*EXCERPTED TEXT*
↓↓↓

Bowie’s Berlin albums drew on the latest technology at the time, creating soundscapes that experimented with time and acoustic space. The “Eventide Harmonizer” in particular, a processor which was “able to generate delay and reverb” (Whittaker 2009, 434), produced the effect of space-time relations being skewed – similar to the experience of being under the influence of mind-altering drugs.

The film’s director wanted his debut feature (and first collaboration with producer Bernd Eichinger [E 14]) to confront mainstream society with the problem of youth delinquency and drug abuse. When asked about his approach to this delicate and controversial topic, he expressed his anger at the passengers near Zoo Station who pretended the problem did not exist:

Als ich in Berlin für den Film zu recherchieren began, war das erste, was mir auffiel, dass die Fahrgäste im U-Bahnhof Kurfürstendamm die Leute aus der Heroinszene dort überhaupt nicht beachteten. Obwohl da manchmal 100 Kids standen. Das heisst: die Leute wussten schon, was da ablief, ignorierten es aber… Meine erste Idee war: ich werde die Leute mit meinem Film zwingen hinzuschauen. Sie werden die Augen nicht mehr abwenden können.

When I started my research in Berlin for this film, the first thing I noticed was that the passengers at the Kurfürstendamm tube station paid no attention whatsoever to the people from the heroin scene. Even though sometimes a hundred kids were hanging around down there. What I am saying is that people knew exactly what was happening but ignored it … My first idea was, I will make people take notice through my film. They will no longer be able to avert their eyes … (Edel in Kolitzus 1982, 88)

To this end, Edel employed a mixture of styles, initially filming in a social realist mode that invited empathy and identification with the film’s young heroine, but gradually introducing elements typical of the horror genre. Arguably however, by aiming to visually convey Christiane’s addiction as a demonic ‘horror trip’, he also inadvertently rendered the drug scene alluring, especially for young viewers – for whom the horror genre has always been appealing.

↑↑↑

*EXERCISE GOAL*
According to the excerpt on Bowie's Berlin albums and Edel's film, which processor was "able to generate delay and reverb"?

*DATA SEGMENT*
↓↓↓

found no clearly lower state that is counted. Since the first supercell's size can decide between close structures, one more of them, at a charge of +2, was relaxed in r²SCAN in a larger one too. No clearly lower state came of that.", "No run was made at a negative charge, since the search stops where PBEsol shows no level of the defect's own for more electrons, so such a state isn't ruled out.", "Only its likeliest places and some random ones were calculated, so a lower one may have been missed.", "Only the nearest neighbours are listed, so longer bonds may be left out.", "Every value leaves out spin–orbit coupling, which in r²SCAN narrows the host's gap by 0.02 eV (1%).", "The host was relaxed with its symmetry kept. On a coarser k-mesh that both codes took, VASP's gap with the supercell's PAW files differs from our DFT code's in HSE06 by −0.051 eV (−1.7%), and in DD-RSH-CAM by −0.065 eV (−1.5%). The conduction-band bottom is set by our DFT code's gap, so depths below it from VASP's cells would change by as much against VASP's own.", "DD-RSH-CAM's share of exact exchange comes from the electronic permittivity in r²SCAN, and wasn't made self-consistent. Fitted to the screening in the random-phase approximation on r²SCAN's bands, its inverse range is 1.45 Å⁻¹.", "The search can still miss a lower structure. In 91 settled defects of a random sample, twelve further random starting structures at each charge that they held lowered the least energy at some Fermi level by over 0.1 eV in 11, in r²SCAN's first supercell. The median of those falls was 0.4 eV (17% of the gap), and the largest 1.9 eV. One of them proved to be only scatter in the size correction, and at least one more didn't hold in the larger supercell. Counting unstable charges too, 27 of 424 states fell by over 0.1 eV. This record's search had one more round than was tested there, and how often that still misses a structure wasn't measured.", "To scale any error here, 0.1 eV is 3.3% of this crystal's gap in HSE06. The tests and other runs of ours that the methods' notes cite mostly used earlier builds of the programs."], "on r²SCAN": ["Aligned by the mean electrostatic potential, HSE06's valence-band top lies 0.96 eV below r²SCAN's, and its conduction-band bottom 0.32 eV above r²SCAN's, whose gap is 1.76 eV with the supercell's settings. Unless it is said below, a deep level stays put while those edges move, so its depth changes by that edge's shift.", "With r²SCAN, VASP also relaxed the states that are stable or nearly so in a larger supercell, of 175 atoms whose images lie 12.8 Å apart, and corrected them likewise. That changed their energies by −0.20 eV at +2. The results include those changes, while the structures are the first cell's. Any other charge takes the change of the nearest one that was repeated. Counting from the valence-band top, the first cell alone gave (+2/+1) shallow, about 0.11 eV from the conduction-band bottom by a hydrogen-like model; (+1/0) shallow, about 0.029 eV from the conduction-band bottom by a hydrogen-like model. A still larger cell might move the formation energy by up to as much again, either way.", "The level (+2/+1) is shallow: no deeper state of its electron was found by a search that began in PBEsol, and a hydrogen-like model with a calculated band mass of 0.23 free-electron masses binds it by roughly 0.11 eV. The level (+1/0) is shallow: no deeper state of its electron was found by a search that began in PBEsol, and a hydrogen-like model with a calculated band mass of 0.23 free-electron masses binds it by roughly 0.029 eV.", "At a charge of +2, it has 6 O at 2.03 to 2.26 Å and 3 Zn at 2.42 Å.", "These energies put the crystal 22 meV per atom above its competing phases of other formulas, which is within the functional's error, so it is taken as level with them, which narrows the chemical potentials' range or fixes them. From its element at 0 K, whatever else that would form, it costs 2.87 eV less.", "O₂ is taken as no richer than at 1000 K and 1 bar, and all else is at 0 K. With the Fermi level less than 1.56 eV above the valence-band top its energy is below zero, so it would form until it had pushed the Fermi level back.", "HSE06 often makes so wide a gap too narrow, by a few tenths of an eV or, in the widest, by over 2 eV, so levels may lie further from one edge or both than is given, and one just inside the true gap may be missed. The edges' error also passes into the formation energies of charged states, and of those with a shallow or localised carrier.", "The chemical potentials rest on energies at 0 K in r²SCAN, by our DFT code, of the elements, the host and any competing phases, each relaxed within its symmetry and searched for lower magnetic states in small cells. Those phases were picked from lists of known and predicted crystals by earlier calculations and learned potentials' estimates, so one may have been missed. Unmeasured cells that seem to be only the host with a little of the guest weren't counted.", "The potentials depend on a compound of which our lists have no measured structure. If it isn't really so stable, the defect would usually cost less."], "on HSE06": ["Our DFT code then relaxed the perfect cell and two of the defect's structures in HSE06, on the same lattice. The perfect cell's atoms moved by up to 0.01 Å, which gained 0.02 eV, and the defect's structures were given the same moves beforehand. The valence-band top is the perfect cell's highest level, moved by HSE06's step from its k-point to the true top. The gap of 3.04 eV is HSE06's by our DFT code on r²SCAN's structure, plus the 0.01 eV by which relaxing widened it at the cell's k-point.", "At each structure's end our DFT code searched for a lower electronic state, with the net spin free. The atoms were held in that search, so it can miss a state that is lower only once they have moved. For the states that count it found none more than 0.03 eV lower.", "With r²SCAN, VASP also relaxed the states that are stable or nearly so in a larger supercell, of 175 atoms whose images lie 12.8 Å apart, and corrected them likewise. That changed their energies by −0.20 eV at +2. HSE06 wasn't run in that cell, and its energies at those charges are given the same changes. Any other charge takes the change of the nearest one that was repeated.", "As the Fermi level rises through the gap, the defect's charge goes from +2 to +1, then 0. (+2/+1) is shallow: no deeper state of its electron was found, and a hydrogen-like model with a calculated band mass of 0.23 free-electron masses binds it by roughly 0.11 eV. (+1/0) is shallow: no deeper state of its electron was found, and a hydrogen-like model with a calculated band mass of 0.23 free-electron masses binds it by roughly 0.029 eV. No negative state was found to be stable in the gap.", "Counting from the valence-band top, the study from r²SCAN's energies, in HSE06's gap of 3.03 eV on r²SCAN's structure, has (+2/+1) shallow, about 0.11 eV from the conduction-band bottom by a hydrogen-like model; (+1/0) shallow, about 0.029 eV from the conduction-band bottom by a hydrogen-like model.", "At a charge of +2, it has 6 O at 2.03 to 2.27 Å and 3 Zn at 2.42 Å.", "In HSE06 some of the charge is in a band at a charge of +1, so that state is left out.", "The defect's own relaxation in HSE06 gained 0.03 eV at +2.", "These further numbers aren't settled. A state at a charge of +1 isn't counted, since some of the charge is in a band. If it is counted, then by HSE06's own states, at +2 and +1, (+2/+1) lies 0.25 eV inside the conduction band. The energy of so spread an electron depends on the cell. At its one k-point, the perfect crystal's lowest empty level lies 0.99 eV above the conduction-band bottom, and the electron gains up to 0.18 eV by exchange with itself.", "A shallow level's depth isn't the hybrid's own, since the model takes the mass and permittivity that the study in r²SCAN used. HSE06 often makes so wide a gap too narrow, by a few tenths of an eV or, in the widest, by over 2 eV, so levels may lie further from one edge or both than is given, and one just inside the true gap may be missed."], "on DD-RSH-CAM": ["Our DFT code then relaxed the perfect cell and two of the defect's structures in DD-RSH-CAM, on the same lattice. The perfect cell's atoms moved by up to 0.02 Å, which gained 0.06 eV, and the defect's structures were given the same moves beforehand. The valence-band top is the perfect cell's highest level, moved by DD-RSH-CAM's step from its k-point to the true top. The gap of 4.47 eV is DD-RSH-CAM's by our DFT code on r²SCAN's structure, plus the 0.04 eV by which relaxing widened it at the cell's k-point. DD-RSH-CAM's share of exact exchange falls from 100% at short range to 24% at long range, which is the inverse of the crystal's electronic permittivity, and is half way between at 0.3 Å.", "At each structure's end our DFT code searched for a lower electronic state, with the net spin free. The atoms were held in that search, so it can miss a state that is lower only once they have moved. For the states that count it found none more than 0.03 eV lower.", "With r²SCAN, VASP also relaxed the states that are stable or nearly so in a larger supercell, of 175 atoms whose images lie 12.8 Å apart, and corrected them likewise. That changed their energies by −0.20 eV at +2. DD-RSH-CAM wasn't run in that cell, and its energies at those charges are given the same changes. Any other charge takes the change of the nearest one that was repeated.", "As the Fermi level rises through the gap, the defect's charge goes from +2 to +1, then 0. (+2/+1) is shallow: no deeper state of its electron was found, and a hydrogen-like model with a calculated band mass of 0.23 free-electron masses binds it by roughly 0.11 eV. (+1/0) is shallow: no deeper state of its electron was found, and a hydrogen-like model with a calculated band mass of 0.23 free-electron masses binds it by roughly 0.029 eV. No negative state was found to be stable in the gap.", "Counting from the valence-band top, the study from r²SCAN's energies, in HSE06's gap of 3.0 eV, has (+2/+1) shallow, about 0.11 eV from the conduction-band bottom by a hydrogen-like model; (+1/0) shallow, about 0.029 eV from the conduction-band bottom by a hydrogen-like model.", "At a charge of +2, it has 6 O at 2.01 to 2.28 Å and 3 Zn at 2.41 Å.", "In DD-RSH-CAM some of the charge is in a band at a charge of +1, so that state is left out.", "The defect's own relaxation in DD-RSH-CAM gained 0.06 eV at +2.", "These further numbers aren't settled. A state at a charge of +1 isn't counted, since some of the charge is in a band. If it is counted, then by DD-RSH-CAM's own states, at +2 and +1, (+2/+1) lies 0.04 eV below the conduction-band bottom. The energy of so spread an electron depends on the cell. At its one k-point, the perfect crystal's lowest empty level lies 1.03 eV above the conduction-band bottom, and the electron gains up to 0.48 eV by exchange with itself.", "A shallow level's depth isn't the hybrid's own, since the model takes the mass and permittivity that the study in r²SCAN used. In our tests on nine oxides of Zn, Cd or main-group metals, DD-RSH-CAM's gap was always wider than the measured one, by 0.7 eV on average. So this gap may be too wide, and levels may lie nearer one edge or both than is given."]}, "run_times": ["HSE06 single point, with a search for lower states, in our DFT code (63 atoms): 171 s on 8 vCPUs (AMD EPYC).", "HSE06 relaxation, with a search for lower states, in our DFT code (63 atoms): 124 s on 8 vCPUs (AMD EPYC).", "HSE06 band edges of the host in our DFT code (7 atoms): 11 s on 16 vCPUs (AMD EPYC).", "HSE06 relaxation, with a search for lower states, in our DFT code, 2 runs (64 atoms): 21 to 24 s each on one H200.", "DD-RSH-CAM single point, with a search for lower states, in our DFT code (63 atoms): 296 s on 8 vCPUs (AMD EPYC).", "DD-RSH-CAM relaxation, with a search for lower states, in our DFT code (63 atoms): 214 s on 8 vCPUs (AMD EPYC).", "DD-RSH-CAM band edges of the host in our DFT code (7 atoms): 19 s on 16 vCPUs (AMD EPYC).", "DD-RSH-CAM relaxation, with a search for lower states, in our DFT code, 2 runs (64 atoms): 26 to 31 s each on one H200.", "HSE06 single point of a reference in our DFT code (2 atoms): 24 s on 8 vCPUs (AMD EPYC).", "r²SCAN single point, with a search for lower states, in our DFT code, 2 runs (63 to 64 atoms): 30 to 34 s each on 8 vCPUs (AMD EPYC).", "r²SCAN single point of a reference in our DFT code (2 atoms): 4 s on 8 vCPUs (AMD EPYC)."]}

↑↑↑

*TASK ANSWER*
The "Eventide Harmonizer"